TASK BRIEF:
As soon as the line containing "remark | result |" appears in the material below, start returning lines exactly, and end with the line containing "magnetization 0.00 T |".

MATERIAL TO PROCESS:

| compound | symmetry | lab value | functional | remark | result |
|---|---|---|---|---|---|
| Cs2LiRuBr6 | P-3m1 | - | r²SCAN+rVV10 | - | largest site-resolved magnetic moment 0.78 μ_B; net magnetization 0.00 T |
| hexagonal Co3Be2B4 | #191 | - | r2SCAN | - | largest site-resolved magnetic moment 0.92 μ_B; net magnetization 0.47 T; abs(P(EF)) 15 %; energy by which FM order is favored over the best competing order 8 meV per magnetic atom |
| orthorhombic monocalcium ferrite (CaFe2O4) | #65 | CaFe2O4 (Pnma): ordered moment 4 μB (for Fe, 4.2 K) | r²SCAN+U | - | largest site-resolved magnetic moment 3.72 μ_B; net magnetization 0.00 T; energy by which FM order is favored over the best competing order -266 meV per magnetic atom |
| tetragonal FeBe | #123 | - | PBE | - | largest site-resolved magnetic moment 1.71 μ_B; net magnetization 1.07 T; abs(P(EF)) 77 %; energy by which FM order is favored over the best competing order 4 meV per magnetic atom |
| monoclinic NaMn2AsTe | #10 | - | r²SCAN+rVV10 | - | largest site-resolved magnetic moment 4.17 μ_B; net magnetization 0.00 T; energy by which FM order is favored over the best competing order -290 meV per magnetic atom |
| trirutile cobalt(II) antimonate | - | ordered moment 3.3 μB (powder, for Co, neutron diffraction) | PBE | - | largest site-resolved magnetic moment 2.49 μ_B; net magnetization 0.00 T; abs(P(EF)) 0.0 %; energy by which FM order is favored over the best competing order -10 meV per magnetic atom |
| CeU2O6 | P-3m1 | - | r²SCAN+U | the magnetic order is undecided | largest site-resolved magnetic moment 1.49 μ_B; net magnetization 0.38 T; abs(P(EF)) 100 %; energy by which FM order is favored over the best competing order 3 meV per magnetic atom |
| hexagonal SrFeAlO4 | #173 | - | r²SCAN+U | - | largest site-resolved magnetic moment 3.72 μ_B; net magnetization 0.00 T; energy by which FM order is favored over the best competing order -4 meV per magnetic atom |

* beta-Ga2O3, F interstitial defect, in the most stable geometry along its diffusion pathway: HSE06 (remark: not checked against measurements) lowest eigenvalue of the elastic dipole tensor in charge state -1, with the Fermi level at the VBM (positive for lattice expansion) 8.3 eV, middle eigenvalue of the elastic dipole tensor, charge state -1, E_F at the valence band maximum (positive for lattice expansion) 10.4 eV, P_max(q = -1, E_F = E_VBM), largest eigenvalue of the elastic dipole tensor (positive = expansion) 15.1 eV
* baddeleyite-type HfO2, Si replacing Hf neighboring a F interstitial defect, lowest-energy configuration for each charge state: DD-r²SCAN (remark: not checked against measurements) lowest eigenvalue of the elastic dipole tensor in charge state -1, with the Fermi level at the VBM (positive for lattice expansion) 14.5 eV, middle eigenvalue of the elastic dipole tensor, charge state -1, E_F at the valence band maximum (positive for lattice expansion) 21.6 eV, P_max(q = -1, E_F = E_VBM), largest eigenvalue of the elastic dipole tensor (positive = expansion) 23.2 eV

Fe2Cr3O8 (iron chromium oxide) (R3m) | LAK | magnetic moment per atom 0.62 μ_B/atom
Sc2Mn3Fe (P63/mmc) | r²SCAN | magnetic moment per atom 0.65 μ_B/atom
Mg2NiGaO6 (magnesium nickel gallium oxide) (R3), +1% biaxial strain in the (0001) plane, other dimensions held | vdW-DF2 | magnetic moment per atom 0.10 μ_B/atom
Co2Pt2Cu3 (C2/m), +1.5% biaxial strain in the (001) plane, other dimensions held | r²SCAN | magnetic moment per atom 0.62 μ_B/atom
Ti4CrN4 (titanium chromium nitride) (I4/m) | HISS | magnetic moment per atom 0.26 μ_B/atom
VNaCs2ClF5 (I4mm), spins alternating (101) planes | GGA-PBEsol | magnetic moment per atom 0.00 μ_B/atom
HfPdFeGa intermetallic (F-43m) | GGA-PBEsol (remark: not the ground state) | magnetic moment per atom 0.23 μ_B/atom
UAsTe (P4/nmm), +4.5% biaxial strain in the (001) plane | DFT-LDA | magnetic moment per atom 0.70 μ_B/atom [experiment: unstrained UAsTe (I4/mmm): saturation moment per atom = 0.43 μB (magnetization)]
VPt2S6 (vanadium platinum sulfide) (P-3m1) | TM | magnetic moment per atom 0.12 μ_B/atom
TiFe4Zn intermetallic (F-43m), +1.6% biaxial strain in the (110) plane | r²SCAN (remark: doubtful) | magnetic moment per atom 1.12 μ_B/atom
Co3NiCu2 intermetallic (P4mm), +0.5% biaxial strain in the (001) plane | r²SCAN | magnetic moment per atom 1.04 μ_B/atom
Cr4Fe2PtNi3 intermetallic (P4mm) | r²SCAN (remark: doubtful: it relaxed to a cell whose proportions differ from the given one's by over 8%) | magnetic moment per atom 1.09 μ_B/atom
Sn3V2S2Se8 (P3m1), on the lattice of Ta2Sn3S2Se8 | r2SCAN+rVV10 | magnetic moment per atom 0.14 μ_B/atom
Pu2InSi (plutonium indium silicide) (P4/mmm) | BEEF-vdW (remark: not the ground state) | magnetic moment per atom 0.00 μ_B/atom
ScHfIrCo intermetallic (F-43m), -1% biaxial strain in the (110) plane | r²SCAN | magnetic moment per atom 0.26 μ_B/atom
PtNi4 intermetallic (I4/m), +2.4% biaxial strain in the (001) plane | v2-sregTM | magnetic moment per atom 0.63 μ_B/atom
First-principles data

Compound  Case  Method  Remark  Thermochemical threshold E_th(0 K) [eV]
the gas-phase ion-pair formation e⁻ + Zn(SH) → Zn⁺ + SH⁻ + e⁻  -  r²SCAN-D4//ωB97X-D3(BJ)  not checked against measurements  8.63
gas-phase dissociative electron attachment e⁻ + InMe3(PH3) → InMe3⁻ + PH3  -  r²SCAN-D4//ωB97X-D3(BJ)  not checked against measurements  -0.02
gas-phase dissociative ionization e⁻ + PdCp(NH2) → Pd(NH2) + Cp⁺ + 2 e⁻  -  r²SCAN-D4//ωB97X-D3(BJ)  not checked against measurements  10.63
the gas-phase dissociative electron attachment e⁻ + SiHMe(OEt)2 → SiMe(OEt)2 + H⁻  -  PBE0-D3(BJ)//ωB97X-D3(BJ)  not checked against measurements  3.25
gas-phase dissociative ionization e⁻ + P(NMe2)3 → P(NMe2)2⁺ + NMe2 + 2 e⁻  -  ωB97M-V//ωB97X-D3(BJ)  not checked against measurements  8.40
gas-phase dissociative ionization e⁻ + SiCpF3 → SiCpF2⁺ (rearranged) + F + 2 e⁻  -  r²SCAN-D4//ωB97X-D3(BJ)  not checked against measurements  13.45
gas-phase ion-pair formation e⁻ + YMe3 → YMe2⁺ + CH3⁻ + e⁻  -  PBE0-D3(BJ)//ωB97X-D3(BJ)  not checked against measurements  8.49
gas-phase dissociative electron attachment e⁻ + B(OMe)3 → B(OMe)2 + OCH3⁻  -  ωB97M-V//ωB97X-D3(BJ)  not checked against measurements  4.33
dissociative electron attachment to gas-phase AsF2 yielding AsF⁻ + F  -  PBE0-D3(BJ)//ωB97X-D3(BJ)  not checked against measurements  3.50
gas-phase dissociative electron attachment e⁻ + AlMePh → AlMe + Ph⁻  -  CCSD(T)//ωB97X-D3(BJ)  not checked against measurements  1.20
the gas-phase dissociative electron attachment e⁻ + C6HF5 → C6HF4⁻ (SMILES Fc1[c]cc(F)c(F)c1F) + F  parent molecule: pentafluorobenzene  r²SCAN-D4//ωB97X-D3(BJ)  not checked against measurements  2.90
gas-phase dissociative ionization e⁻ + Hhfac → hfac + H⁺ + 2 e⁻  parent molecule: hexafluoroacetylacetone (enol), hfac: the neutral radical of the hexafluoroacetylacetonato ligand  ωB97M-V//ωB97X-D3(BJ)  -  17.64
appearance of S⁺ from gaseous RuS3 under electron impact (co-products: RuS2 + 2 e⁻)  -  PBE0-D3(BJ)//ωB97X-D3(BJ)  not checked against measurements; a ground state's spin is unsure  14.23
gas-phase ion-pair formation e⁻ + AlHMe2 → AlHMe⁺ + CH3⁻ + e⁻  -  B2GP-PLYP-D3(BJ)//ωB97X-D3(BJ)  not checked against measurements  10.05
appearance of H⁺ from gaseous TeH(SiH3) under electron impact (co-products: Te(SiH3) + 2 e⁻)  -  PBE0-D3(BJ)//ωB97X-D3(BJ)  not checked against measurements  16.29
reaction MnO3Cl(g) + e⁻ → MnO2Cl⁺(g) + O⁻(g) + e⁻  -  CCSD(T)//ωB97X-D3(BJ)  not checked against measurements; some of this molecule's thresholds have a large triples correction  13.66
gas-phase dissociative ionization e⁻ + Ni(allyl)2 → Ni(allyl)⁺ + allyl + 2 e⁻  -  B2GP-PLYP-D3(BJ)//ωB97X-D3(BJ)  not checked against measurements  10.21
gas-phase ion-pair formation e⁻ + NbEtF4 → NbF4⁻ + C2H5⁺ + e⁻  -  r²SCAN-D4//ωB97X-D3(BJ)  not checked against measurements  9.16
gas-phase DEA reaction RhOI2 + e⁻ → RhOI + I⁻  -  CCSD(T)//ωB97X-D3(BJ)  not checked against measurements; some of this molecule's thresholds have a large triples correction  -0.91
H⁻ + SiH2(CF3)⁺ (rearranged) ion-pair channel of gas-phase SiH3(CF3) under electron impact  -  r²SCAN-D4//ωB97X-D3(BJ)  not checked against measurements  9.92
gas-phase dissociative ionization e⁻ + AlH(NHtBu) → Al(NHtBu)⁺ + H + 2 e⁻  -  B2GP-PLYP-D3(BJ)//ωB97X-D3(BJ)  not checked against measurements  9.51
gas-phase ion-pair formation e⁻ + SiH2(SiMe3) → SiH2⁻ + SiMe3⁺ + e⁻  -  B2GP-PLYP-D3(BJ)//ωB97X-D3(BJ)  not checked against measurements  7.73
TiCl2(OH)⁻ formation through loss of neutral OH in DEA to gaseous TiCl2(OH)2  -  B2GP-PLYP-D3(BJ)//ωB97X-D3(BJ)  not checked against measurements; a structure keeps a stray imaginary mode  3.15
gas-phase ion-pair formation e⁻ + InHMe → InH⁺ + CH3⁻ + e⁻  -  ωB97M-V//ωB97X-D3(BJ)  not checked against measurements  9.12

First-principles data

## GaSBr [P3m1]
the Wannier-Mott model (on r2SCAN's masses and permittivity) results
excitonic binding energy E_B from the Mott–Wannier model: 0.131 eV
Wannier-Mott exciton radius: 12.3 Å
...
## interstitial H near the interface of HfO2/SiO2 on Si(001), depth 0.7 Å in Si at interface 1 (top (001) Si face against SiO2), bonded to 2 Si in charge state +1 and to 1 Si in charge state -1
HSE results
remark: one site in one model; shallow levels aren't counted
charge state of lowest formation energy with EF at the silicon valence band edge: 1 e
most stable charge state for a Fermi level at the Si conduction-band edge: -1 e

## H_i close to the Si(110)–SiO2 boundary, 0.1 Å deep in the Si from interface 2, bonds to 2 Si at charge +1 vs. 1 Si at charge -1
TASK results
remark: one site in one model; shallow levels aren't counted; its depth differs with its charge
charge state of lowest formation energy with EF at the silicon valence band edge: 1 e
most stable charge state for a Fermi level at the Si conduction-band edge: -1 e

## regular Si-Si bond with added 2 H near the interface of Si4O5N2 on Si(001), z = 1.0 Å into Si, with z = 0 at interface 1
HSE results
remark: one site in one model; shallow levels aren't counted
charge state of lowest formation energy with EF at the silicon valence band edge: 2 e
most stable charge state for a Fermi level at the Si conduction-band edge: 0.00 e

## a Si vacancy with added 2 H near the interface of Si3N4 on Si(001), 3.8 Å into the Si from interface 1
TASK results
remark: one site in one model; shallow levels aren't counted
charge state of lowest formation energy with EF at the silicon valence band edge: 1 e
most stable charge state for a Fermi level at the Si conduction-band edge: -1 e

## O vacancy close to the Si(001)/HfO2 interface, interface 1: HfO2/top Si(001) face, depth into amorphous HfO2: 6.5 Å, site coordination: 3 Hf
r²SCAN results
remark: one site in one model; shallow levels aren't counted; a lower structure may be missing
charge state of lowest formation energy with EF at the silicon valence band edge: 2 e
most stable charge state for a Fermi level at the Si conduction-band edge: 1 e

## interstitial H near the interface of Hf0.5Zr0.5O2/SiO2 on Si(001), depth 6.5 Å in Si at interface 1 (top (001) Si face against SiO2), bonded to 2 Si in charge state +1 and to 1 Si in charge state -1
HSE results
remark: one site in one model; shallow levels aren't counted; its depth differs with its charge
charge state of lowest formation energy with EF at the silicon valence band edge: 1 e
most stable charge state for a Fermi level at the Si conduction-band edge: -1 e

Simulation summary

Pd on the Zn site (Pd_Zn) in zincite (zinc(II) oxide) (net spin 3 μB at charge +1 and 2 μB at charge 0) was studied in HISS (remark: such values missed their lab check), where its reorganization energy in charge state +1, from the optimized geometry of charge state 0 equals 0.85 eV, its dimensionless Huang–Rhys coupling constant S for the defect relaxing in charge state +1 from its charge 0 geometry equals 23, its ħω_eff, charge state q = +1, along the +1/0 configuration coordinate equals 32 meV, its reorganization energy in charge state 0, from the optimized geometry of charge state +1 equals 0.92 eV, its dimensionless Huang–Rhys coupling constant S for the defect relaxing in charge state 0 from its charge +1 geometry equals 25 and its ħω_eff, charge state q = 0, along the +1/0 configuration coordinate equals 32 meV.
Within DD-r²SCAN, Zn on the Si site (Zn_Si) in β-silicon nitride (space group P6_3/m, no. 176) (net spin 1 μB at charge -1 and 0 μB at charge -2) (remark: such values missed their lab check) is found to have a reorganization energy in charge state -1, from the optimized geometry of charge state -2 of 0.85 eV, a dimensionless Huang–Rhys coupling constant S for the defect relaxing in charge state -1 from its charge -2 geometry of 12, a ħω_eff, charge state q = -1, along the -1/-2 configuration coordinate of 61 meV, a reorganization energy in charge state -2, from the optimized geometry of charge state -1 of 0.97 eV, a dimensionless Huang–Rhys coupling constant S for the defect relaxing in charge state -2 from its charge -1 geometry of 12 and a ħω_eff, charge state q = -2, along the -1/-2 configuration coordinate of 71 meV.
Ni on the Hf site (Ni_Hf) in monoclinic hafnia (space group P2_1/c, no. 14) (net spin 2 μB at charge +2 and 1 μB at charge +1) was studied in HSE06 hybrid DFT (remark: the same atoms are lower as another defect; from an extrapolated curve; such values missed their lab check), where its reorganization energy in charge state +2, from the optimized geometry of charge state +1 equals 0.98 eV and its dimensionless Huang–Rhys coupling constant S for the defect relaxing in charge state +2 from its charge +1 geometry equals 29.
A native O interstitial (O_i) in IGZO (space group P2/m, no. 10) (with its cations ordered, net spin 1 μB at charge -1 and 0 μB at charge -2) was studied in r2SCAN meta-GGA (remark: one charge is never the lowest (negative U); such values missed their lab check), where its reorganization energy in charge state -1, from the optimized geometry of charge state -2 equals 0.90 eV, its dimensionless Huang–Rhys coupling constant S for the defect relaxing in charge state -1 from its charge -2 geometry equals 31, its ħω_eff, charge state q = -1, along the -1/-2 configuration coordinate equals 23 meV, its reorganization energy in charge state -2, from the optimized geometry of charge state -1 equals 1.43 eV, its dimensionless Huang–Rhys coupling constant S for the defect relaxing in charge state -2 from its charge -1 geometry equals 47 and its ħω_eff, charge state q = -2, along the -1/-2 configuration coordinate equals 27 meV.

SOLVED PROBLEM:
| compound | symmetry | lab value | functional | remark | result |
|---|---|---|---|---|---|
| Cs2LiRuBr6 | P-3m1 | - | r²SCAN+rVV10 | - | largest site-resolved magnetic moment 0.78 μ_B; net magnetization 0.00 T |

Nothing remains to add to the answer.